You see my biggest thing I dealt with in processing my return to the US was dealing with all the changes that would have taken place in my 5 months away. I did not process everything staying the same. Los Angeles hasn’t changed. The same people still walk around with their false salvation, their lack of godly identity, and clothe themselves in idols of all varieties. My friends still have the same struggles, hopes, and dreams. It is still hard to make ends meet. This is something I did not plan for. With everything remaining so consistant, I find myself slipping back into “life before the race” and “Lindsay before the race”. This is the exact opposite of what I want. I had to name the spirits that surround this place and call them out and act out in the opposite spirit, just like I would when entering a new city/nation on the race. I have to claim kingdom over this place. If any place in American is in need of the Lord, Hollywood is it. It is my mission field. This is where the Lord has called me. Why? I don’t know. However, I am willing.

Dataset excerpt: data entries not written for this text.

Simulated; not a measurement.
{"formula": "TiP2", "space_group": "Pnma", "property": "surface energy and work function", "of": {"face": "(2 1 0)", "termination": "half a plane of P, with P at 0.15 Å beneath it as cut"}, "method": {"name": "r²SCAN on a slab", "program": "dft", "known_error": "In our r²SCAN tests, work functions were 0.2 eV too low on average and up to 0.7 (37 faces of 16 crystals), and five elements' mean surface energies within 21% of measurement; compounds' are untested."}, "notes": ["The surface stress is rough: in our test on one face of a metal, it went from 0.8 to 1.9 N/m with the mesh and the thickness.", "The cut leaves half of one plane on each side, and a face that ends in a whole plane can have very different values.", "The cut breaks 26.6 Ti–P (2.53 to 2.66 Å) and 18.6 P–P (2.34 to 2.58 Å) bonds per nm², for the two new faces together.", "The slab is bare and stoichiometric. A learned potential (PET-OMat) chose its cut and starting positions, from which r²SCAN relaxed it. A reconstruction may have been missed, and no other thickness was tried."], "values": {"surface_energy_J_per_m2": 1.12, "work_function_eV": 4.77, "tensile_surface_stress_averaged_over_directions_N_per_m": 1.1, "outer_atoms_move_out_from_slab_middle_A": {"P": -0.03}}, "structure": {"cell": {"a": 6.158, "b": 3.351, "c": 8.268}, "sites": [["Ti", "4c", 0.2329, 0.25, 0.166], ["P", "4c", 0.0884, 0.25, 0.8624], ["P", "4c", 0.1208, 0.25, 0.46]], "relaxed_in": "r²SCAN", "starting_structure": "a calculated one from the Materials Project", "slab": {"atoms": 60, "thickness_A": 11.3, "surface_cell": {"a": 8.27, "b": 9.1, "gamma": 90.0}}}, "ground_state": {"method": "r²SCAN", "program": "dft", "energy_above_hull_meV_per_atom": 0, "magnetic_order": "none"}, "notes_on_the_results": {"notes": ["Relaxing forms new P–P bonds of 2.26 Å in place of severed ones.", "Another cut of this face gives 1.1 J/m²."]}, "run_times": {"this_property": ["The learned potential PET-OMat, first guess at the structure, which DFT may not use (12 atoms): 12 s on 4 vCPUs (AMD EPYC).", "The learned potential PET-OMat, screening and relaxations of candidate slabs, 3 runs (at most 112 atoms): from 42 s (1 face) to 4.3 min (14 faces) on 16 vCPUs (AMD EPYC), summing to 5.9 min.", "r²SCAN relaxation in a fixed cell, 5 runs (cell with vacuum): from 23 s (24 atoms, 55 k-points, 6 steps) to 86 s (48 atoms, 33 k-points, 6 steps) on 16 vCPUs (AMD EPYC), summing to 4.9 min.", "r²SCAN single point, 9 runs: from 11 s (12 atoms, 1,224 k-points) to 83 s (48 atoms, 85 k-points, cell with vacuum) on 16 vCPUs (AMD EPYC), summing to 4.8 min.", "Together these used 4.2 vCPU-hours.", "These runs were for 5 cuts of its faces together."]}}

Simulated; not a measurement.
{"formula": "Tm", "space_group": "P6_3/mmc", "property": "the elastic constants, and the bulk, shear and Young's moduli", "method": {"name": "small strains, starting from the crystal as relaxed in r²SCAN+D4", "program": "our DFT code", "run_in": "r²SCAN+D4", "as_run": ["Our DFT code strained the relaxed crystal, in r²SCAN+D4."], "in_general": "The cell is strained slightly along each independent direction, its atoms are relaxed, and the elastic constants are read from the stresses, in the ground state's own method and magnetic order. The moduli are Hill's means for a dense polycrystal at 0 K. They say how a perfect crystal gives at first, and nothing of when it yields or breaks. Our DFT code, VASP or ABINIT gives the forces and stresses, and our own scripts fit the constants to them. Outside our DFT code they also relax the atoms, and they correct VASP's stress for its cutoff.", "caveats": ["Our PAW files hold the 4f electrons of Tm in the core, as those of a trivalent ion, so its 4f moments and levels are left out unless a method treats that shell by name."]}, "notes": ["Our DFT code strained the relaxed crystal, in r²SCAN+D4."], "structure": {"cell": {"a": 3.52, "c": 5.649}, "sites": [["Tm", "2c", "1/3", "2/3", 0.25]], "relaxed_in": "r²SCAN+D4", "starting_structure": "a measured one from the Crystallography Open Database"}, "values": {"bulk_modulus_in_GPa": 46, "shear_modulus_in_GPa": 33, "Young's_modulus_in_GPa": 81}, "notes_on_the_results": {"notes": ["Elastic constants in GPa (atoms relaxed under strains of about 2%, x along a and y in the plane of a and b): C₁₁ = 94.5, C₁₂ = 32.6, C₁₃ = 17.9, C₃₃ = 90.1, C₄₄ = 33.3.", "A polycrystal, by Hill's mean: bulk modulus 46.0 GPa, shear modulus 33.4 GPa, Young's modulus 80.7 GPa, Poisson's ratio 0.21.", "A scan of these strained cells with the program dftd4 found no sharp step in D4."]}, "run_times": {"this_calculation": ["Our DFT code, r²SCAN+D4 relaxation in a fixed cell for the elastic constants, 5 runs (2 atoms, 7,935 k-points, spin-polarised): from 11 s (1 step) to 3.4 min (3 steps) on 16 vCPUs, summing to 5.5 min.", "dftd4, D4 dispersion coefficients under strain (2 atoms): 1 s on 4 vCPUs (AMD EPYC).", "Together these used 88 vCPU-minutes."]}}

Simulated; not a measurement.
{"formula": "TiCrNi6", "space_group": "P-6m2", "property": "altermagnetism and spin splitting", "method": {"name": "r²SCAN", "program": "dft", "known_error": "Its classing of a given order agreed with a second analysis for all 137 antiferromagnets in our tests, so it is as sure as the calculated order and structure."}, "notes": ["In the calculated order, spins are opposed in all of the Cr–Cr pairs at 4.09 Å and in none at 5.02 Å. The real crystal's pattern can be another.", "The remaining notes are on the crystal's structure and ground state.", "r²SCAN puts the magnetic metals Cr, Fe and Co too low in energy beside many of their compounds, so one that has been made can seem unstable, most of all where that element is among its competing phases.", "r²SCAN can give a metal moments that are too large, or that the real one lacks, and can choose the wrong order."], "values": {"is_altermagnet": false, "largest_spin_moment_within_a_sphere_μB": 2.52}, "structure": {"cell": {"a": 5.024, "c": 4.091}, "sites": [["Ti", "1a", 0, 0, 0], ["Cr", "1d", "1/3", "2/3", 0.5], ["Ni", "3j", 0.5008, 0.4992, 0], ["Ni", "3k", 0.8287, 0.1713, 0.5]], "relaxed_in": "r²SCAN", "starting_structure": "a calculated one, made by putting other elements into a structure from the Materials Project or the Crystallography Open Database and relaxing it with the learned potential PET-OMat"}, "ground_state": {"method": "r²SCAN", "program": "dft", "energy_above_hull_meV_per_atom": 34, "magnetic_order": "antiferromagnetic"}, "notes_on_the_results": {"notes": ["It isn't an altermagnet, since a translation takes one spin's atoms to the other's, which makes the two spins' bands the same at every k-point. None of the orders that were searched is one."]}}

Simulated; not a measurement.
{"formula": "C4H12FeN10S4", "space_group": "P-1", "property": "Bader charges", "method": {"name": "r²SCAN+rVV10, with Bader's analysis of the density", "program": "our DFT code", "known_error": "In our tests on over 100 crystals, our DFT code's and VASP's mean charges of an element differed by 0.01 e in the median, and by about 0.3 e at most, in perchlorates, where our DFT code's match a calculation with all the electrons."}, "notes": ["Sites are numbered by element in the order of the structure's list, and are given only where an element's atoms differ by 0.05 e or more.", "A Bader charge is not an oxidation state: in a salt it's usually smaller, and in an alloy it also counts how the atoms share the space.", "Our own script averages the atoms' charges, and gives any maximum of the density on a bond between two like atoms of a non-metal or metalloid to those atoms.", "The remaining notes are on the crystal's structure and ground state.", "In a crystal of molecules, the gap in r²SCAN+rVV10 was typically 35 to 45% narrower than by G₀W₀ in our tests."], "caution": "The crystal's structure or ground state is in some doubt; see the notes after the results.", "values": {"mean_charges_e": {"Fe": 1.17, "C": 0.73, "N": -0.95, "H": 0.45, "S": 0.01}, "charges_of_unlike_sites_e": {"C1": 0.95, "C2": 0.51, "N1": -0.72, "N2": -0.95, "N3": -0.72, "N4": -0.92, "N5": -1.43, "H1": 0.42, "H2": 0.5, "H3": 0.42, "H4": 0.44, "H5": 0.46, "H6": 0.44, "S1": -0.09, "S2": 0.1}, "mean_basin_volumes_Å3": {"Fe": 8.6, "C": 8.6, "N": 13.2, "H": 3.3, "S": 28.1}}, "structure": {"cell": {"a": 5.164, "b": 7.783, "c": 8.396, "alpha": 78.96, "beta": 84.48, "gamma": 87.22}, "sites": [["Fe", "1a", 0, 0, 0], ["C", "2i", 0.1123, 0.8588, 0.6867], ["C", "2i", 0.3419, 0.6882, 0.1515], ["N", "2i", 0.0695, 0.6737, 0.5008], ["N", "2i", 0.093, 0.2207, 0.2293], ["N", "2i", 0.1986, 0.1728, 0.0818], ["N", "2i", 0.1951, 0.8102, 0.5458], ["N", "2i", 0.2143, 0.8103, 0.0965], ["H", "2i", -0.015, 0.7219, 0.3958], ["H", "2i", 0.1811, 0.3166, 0.2706], ["H", "2i", 0.2054, 0.58, 0.4784], ["H", "2i", 0.2126, 0.286, -0.0038], ["H", "2i", 0.3556, 0.864, 0.4787], ["H", "2i", 0.3851, 0.1269, 0.1006], ["S", "2i", 0.2612, 0.0185, 0.7558], ["S", "2i", 0.4682, 0.4748, 0.7725]], "relaxed_in": "r²SCAN+rVV10", "starting_structure": "a measured one from the Crystallography Open Database"}, "ground_state": {"method": "r²SCAN+rVV10", "program": "our DFT code", "energy_above_hull_meV_per_atom": 222, "magnetic_order": "none"}, "notes_on_the_results": {"notes": ["The remaining notes are on the crystal's structure and ground state.", "Its volume ends 8% smaller than in the measured structure from which it began. The calculation leaves out thermal and zero-point expansion.", "An atom of Fe has a shortest bond of 1.90 Å, against 2.12 in the starting structure. So it may have ended in a lower spin state than the real crystal's, and then the structure, moments and gap aren't the real one's."]}, "run_times": {"this_property": ["Our DFT code, r²SCAN+rVV10 single point with Bader charges (31 atoms, 120 k-points): 20 s on 16 vCPUs (Intel Xeon)."]}}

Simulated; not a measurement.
{"formula": "Ga2SiS", "space_group": "I-42d", "property": "electric field gradients and quadrupole couplings", "method": {"name": "r²SCAN", "program": "dft", "known_error": "In our tests on 74 crystals, 83 quadrupole couplings of various elements lay typically 10% from the measured ones, and within 25% four times in five, though small ones can be far off."}, "notes": ["The gradients are for atoms at rest. Vzz is the tensor's principal value of largest size. A coupling is the size of eQVzz/h, for the isotope's tabulated quadrupole moment Q (Stone, IAEA, INDC(NDS)-0833, 2021).", "The remaining notes are on the crystal's structure and ground state.", "The gap in r²SCAN is typically 20 to 30% too narrow, by our tests."], "structure": {"cell": {"a": 5.536, "c": 11.236}, "sites": [["Ga", "8d", 0.2392, 0.25, 0.125], ["Si", "4a", 0, 0, 0], ["S", "4b", 0, 0, 0.5]], "relaxed_in": "r²SCAN", "starting_structure": "a calculated one from the Alexandria database"}, "values": {"sites": {"Ga": {"Vzz_1e21_V_per_m2": -16.1, "asymmetry": 0.42, "Vzz_axis": "at 34° to its shortest bond (to Si)", "isotope": "69Ga", "quadrupole_coupling_size_MHz": 66.7, "highest_NQR_line_MHz": 34.3}, "Si": {"Vzz_1e21_V_per_m2": -0.181, "asymmetry": 0.0}, "S": {"Vzz_1e21_V_per_m2": 0.87, "asymmetry": 0.0, "isotope": "33S", "quadrupole_coupling_size_MHz": 1.46, "highest_NQR_line_MHz": 0.728}}}, "ground_state": {"method": "r²SCAN", "program": "dft", "energy_above_hull_meV_per_atom": 51, "magnetic_order": "none"}, "notes_on_the_results": {"notes": ["By Löwdin's projections, Ga's p orbital along the axis of Vzz holds 0.78 electrons, and the two across it 0.50 each on average. These counts move charge from anions to cations, so they compare only between sites with like neighbours, and to about 0.03 electron. In our tests such counts followed large changes of a gradient, but not always those of about 10%."]}, "run_times": {"this_property": ["r²SCAN single point with electric field gradients (8 atoms, 245 k-points): 7 s on 4 vCPUs (AMD EPYC).", "r²SCAN single point (8 atoms, 245 k-points): 7 s on 4 vCPUs (AMD EPYC).", "Together these used 56 vCPU-seconds."]}}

Please join me in prayer. In prayer not only over all nations, but also over our own. Often we look at the speck in our brother’s eye and ingore the plank in our own. I need your help. If there is anything that I have learned on the race it is that I can’t do it on my own. I need community. I need fellow believers and most importantly, I need God. This transistion back has been easy. That is what frightens me. Pray that I may speak out in boldness and truth. That I will not be ashamed of the gospel or what the Lord has shown me over the past 5 months. Stories need to be shared. God’s healing power needs to be shared. God’s love and redemption need to be shared. I have witnessed it all first hand. There is no better testimony for my friends and this city to hear.
I am a woman of God. I have a voice, and my name is Lindsay.